After 15 years in business in Russia, Starbucks will exit the market, joining companies like McDonald’s, Exxon Mobil and British American Tobacco in pulling out of the country altogether.

The coffee giant announced on Monday that it will no longer have a brand presence in Russia. Starbucks has 130 locations nationwide, which account for less than 1% of the company’s annual revenue. These are all licensed locations, so the Seattle-based company itself does not operate them.

Starbucks said it would pay its nearly 2,000 Russian workers for six months and help them transition to new opportunities outside the coffee chain.

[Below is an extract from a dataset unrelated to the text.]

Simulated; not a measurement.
{"formula": "NbNi3Au2", "space_group": "Cmmm", "property": "orbital make-up of the electronic states", "method": {"name": "r²SCAN, with Löwdin's projections of the states", "program": "our DFT code", "known_error": "In our tests on 61 crystals, our DFT code and VASP agreed within 0.05 eV on a centre and 1 point on a share nine times in ten, but another choice of orbitals often changes a share by 10 to 60% of itself, and typically moves a centre by 0.1 eV, or by 0.3 for an early metal's d and 0.7 for a metal's p."}, "notes": ["Our DFT code projects the states on free atoms' orbitals, made orthogonal by Löwdin's method, and our own script averages over energy, so counts and shares are approximate.", "A shell's centre is the mean energy of the middle 80% of its filled states, over all its element's atoms, and its marks are the means around their 10% and 90% points. Its count includes its share of the bonds, so a formally empty shell has one too.", "Energies are from the Fermi level, and states are counted down to −12 eV, or −17 for Nb 4d. A shell may have gaps between its marks, so its centre is a mean and needn't be a level. Weight in a distant band can pull a mark far out, and the centre too.", "Densities of states are of both spins, and are converged to about 5%, except beside narrow peaks and in dips. Those at the Fermi level are averaged over about 0.1 eV, so beside a steep edge they take in its tail.", "The rest of the states lies in shells that aren't named, such as most elements' outer s, or in no orbital, as between the atoms. Most metals' empty p shells aren't projected on, so their neighbours' counts and shares take in part of that weight.", "These states are calculated without spin–orbit coupling, which would split Au 5d."], "values": {"filled_shells": {"Nb 4d": {"electrons_per_atom": 4.4, "centre_eV": -3.4, "lower_mark_eV": -6.3, "upper_mark_eV": -0.8}, "Ni 3d": {"electrons_per_atom": 8.9, "centre_eV": -1.93, "lower_mark_eV": -3.8, "upper_mark_eV": -0.9}, "Au 5d": {"electrons_per_atom": 9.6, "centre_eV": -5.27, "lower_mark_eV": -6.6, "upper_mark_eV": -2.7}}, "states_at_the_fermi_level_per_eV_per_atom": 0.57, "mean_states_per_eV_per_atom_in_ranges_from_the_fermi_level": {"−1.5 to 0 eV": 1.21, "−0.3 to 0 eV": 0.38, "0 to 0.3 eV": 0.47, "0 to 1.5 eV": 0.74}, "shares_at_the_fermi_level_percent": {"Ni 3d": 50, "Nb 4d": 24, "Au 5d": 3, "the rest": 23}, "states_at_the_fermi_level_per_eV_per_atom_of_its_element": {"Nb 4d": 0.82, "Ni 3d": 0.56, "Au 5d": 0.059}}, "structure": {"cell": {"a": 3.931, "b": 11.95, "c": 3.547}, "sites": [["Nb", "2a", 0, 0, 0], ["Ni", "2c", 0.5, 0, 0.5], ["Ni", "4j", 0, 0.1547, 0.5], ["Au", "4i", 0, 0.3349, 0]], "relaxed_in": "r²SCAN", "starting_structure": "a calculated one from the Alexandria database"}, "ground_state": {"method": "r²SCAN", "program": "our DFT code", "energy_above_hull_meV_per_atom": 94, "magnetic_order": "none"}, "notes_on_the_results": {"notes": ["Within 1.5 eV of the Fermi level the density of states, per eV and atom and averaged over about 0.1 eV, is highest (2.90) at the lower end of that range. Within 1.5 eV of the Fermi level it is lowest (0.29) at −0.25 eV."]}, "run_times": {"this_property": ["Our DFT code, r²SCAN single point with density of states (6 atoms, 10×10×10 k-mesh, 6,156-point k-mesh for the density of states): 29 s on 16 vCPUs (Intel Xeon)."]}}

A woman drinks coffee from a Starbucks in a shopping center in Khimki, outside Moscow.

Alexander Natruskin | Russia

Consumers and investors have pressured Western companies like Starbucks to sever ties with Russia to oppose the Kremlin’s war with Ukraine, but licensing deals are taking time to unravel. Starbucks has suspended all business with the country since March 8. The pause included shipments of all Starbucks products and the temporary closure of cafes.

In its latest quarterly results released in early May, the company did not disclose the financial impact of the suspension of business operations. Former CEO Kevin Johnson had pledged to donate royalties from the Russian company to humanitarian causes.

But it was surely a lesser financial blow than that dealt to McDonald’s, which has been in Russia for more than 30 years.

The fast-food giant said the suspension of its large Russian and Ukrainian operations cost it $127 million in the first quarter. The two markets accounted for 9% of its revenue in 2021. The company had about 850 restaurants in Russia, most of which were company-operated instead of licensees.

On Thursday, McDonald’s said it would sell those locations for an undisclosed amount to a Siberian franchisee, which will operate them under a new brand.